Jul 7, 2011
The cathedrals of Chartres, Paris, Cologne, Florence, Siena and Toledo open their doors each day to thousands of pilgrims and tourists alike. They come to look, to gaze and to stand in wonder at these majestic marvels of architecture. Pugin, the famous British architect of the nineteenth century, once remarked that the Gothic style of these magnificent cathedrals was the only architectural and artistic style which Christianity created for itself.
At its birth, the Christian church simply worshipped in the houses of believers, most often those of its wealthier members. The very first followers of Jesus in Galilee assembled as church in St. Peter’s house in Capernaum along the shores of the Sea of Galilee. The Christians at Corinth met in the home of the wealthy business couple Aquila and Priscilla (cf. 1 Corinthians 16:19).
When the Emperor Constantine legalized Christianity in the 4th century, Christians began to build churches. They simply adopted existing architecture. They turned away from the temples of their pagan neighbors to their basilicas. The temples did not have the space necessary for congregations to gather and worship. But the basilicas did. The basilicas were used as courts of law and as meeting places. Rome’s St. Mary Major and St. John Lateran come from this earliest period of church architecture.

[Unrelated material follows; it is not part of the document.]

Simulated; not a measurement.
{"formula": "ZnP4", "space_group": "P4_12_12", "property": "point defect", "of": {"defect": "Si on P's site", "site": ["P", "8b", 0.0748, 0.6813, 0.799]}, "method": {"name": "DD-RSH-CAM supercell at one k-point, with the atoms held where r²SCAN left them after a search in PBEsol, and corrected for its size", "program": "VASP 6.6.1, with our DFT code for the band gap and the permittivities, and pydefect 0.10.1 for the correction", "known_error": "Four deep acceptors' levels were 0.4 to 1.2 eV deeper than measured."}, "notes": ["Charges from +1 to −1 were calculated, in a supercell of 80 atoms whose images lie 10.0 Å apart. There, at one mean-value k-point, away from Γ, VASP relaxed nine defect structures with PBEsol, and then, with r²SCAN, the best at each charge that the defect held. A relaxation stops, often at its first step in the second functional, once it is predicted to gain under 4 meV more in the first or 8 meV in the second, and that gain is counted. One that runs out of steps may have up to 50 meV left. The size correction (after Kumagai and Oba) uses a static permittivity of 18 to 76 by axis. Of two sites it is on the one that is lowest at a charge of −1, by 0.58 eV in PBEsol. Its other charges were started only there, and on another site its levels may differ.", "Only the nearest neighbours are listed, so longer bonds may be left out.", "A shallow level's depth isn't the hybrid's own, since the model takes its mass and permittivity from the study in r²SCAN.", "The remaining notes are on the crystal's structure and ground state.", "The gap in r²SCAN is typically 20 to 30% too narrow, by our tests."], "caution": "Some of these results are doubtful; see the notes after them.", "values": {"host_band_gap_eV": 1.5, "stable_charges": [0, -1], "transition_levels": [{"charges": "0/-1", "above_valence_band_eV": 0.01, "below_conduction_band_eV": 1.49, "kind": "shallow acceptor"}]}, "structure": {"cell": {"a": 5.021, "c": 14.531}, "sites": [["Zn", "4a", 0.1969, 0.1969, 0], ["P", "8b", 0.0122, 0.8988, 0.1251], ["P", "8b", 0.0748, 0.6813, 0.799]], "relaxed_in": "r²SCAN", "starting_structure": "a calculated one from the Materials Project"}, "ground_state": {"method": "r²SCAN", "program": "our DFT code", "energy_above_hull_meV_per_atom": 49, "magnetic_order": "none"}, "notes_on_the_results": {"notes": ["VASP then ran DD-RSH-CAM on two of the defect's structures and on the perfect cell, with the atoms held. Those are the states that were stable in r²SCAN or might become so, and the hybrid hasn't tested any other charge. The valence-band top is the perfect cell's highest level, moved by r²SCAN's step from its k-point to the true top, and the gap of 1.5 eV is DD-RSH-CAM's by our DFT code. DD-RSH-CAM's share of exact exchange falls from 100% at short range to 8% at long range, which is the inverse of the crystal's electronic permittivity, and is half way between at 0.4 Å.", "As the Fermi level rises through the gap, the defect's charge goes from 0 to −1. (0/−1) is shallow: no deeper state of its hole was found, and a hydrogen-like model with a calculated band mass of 2 free-electron masses binds it by roughly 0.012 eV. No positive state was found to be stable in the gap.", "Counting from the valence-band top, the study from r²SCAN's energies, in HSE06's gap of 1.6 eV, has (0/−1) shallow, about 0.012 eV from the valence-band top by a hydrogen-like model.", "At a charge of −1, it has 3 P at 2.23 to 2.28 Å and 1 Zn at 2.43 Å, where P had 3 P at 2.18 to 2.24 Å.", "In DD-RSH-CAM some of the charge is in a band at a charge of 0, so that state is left out.", "These further numbers aren't settled. A state at a charge of 0 isn't counted, since some of the charge is in a band. If it is counted, then by DD-RSH-CAM's own states, at 0 and −1, (0/−1) lies 0.06 eV above the valence-band top. The energy of so spread a hole depends on the cell. At its one k-point, the perfect crystal's highest filled level lies 0.09 eV below the valence-band top, and the hole gains up to 0.13 eV by exchange with itself."]}, "run_times": {"this_property": ["Our DFT code, r²SCAN DFPT permittivity and Born charges with their ground state (20 atoms, 72 k-points, further k-points of its own for the field's response): 30 s on 16 vCPUs (AMD EPYC).", "Our DFT code, RPA@r²SCAN dielectric matrix at one q-point with its ground state (20 atoms, 4 k-points, 1,528 empty bands, 150 eV screening cutoff): 70 s on 16 vCPUs (AMD EPYC).", "Our DFT code, DD-RSH-CAM single point (20 atoms, 50 k-points): 2.0 min on 16 vCPUs (AMD EPYC).", "Our DFT code, DD-RSH-CAM's screened stand-in single point with band energies (20 atoms, 50 k-points, bands at 4 k-points): 3.5 min on 16 vCPUs (AMD EPYC).", "Our DFT code, r²SCAN single point (20 atoms, 32 k-points): 12 s on 4 vCPUs (AMD EPYC).", "Our DFT code, HSE06 single point with band energies (20 atoms, 50 k-points, bands at 4 k-points): 4.1 min on 16 vCPUs (AMD EPYC).", "Our DFT code, r²SCAN single point with band energies (20 atoms, 50 k-points, bands at 4 k-points): 13 s on 4 vCPUs (AMD EPYC).", "Our DFT code, r²SCAN DFPT Γ-point phonons, permittivity and Born charges with their ground state (20 atoms, 72 k-points, further k-points of its own for the field's response): 92 s on 16 vCPUs (AMD EPYC).", "Our DFT code, r²SCAN DFPT Γ-point phonons with their ground state (20 atoms, 256 k-points): 2.6 min on 16 vCPUs (AMD EPYC).", "pydefect, finite-size charge corrections, 9 runs: 2 to 4 s each on 4 vCPUs, summing to 27 s.", "Its runs, timed or not, include those on the perfect crystal, and the semilocal search for the defect's structures."]}}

Over the centuries, Church architecture changed both in the East and the West. Gradually, the Orthodox Church introduced strict norms regarding sacred art. This process reached its high point in a 16th century council held in Moscow called “the Council of the Hundred Canons.” Even our Islamic neighbors have rather strict norms that make a mosque immediately recognizable anywhere in the world. Not so the Catholic Church.